California Governor Gavin Newsom made a personal case against the death penalty on Friday in defense of his decision to halt executions in the state during an interview with “The View”.

Newsom made the decision earlier this week, denouncing the death penalty as “a failure” because it’s a discriminatory practice that is disproportionately used on people of color and the mentally disabled, not to mention the fact that many innocent people could be executed by mistake.

“Our death penalty system has been — by any measure — a failure,” Newsom said. “It has discriminated against defendants who are mentally ill, black and brown, or can’t afford expensive legal representation.

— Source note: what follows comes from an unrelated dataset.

First-principles data

Formula & Space group & Method & Remark & ΔE$_{mix}$ vs. Cmcm Ti$_3$Ge and Cmcm Nb$_3$Ge [meV/atom] \\
\hline
TiNb$_2$Ge & Cmcm & DFT (LDA) & doubtful: it includes the strain energy of another functional's geometry & 46.56 \\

It has provided no public safety benefit or value as a deterrent. It has wasted billions of taxpayer dollars. I do not believe that a civilized society can claim to be a leader in the world as long as its government continues to sanction the premeditated and discriminatory execution of its people. In short, the death penalty is inconsistent with our bedrock values and strikes at the very heart of what it means to be a Californian.”

President Donald Trump used the decision as an opportunity to lash out at Newsom and the state of California.

On Friday, Newsom appeared on “The View” to further explain his decision, even going so far as to point out the moral failure of the death penalty.

“We have more people on death row than any state in the nation,” he began. “We have more than anyone else in the Western hemisphere.”

Indeed, death row inmates in the state now stands at 737, a number that Newsom put in perspective if he hadn’t halted executions.

“I would be asked to sign off on one death every single day for two plus years,” he said. “One a week for fourteen years knowing that at least 4% of those, 30 plus people, were innocent.”

He then pointed out a recent case of a death row inmate being proved innocent, which means an innocent man would be dead now if California governors had not been suspending the death penalty since 2006, the last time a death row inmate was executed in the state.

“We had a person who spent 26 years on death row that was just exonerated last year,” Newsom concluded. “I can’t in good conscience do that.”

Here’s the video via Twitter.

The California Governor also recalled hearing from victim’s families, some of whom wanted no part of the “continued violence” that execution would ensure. He also heard from people who said the complete opposite. In the end, Newsom decided that his job was to represent everyone, not just one family.

It sounds like Newsom thoroughly thought out his decision before making it and made the right one based on morality, justice, and civil rights.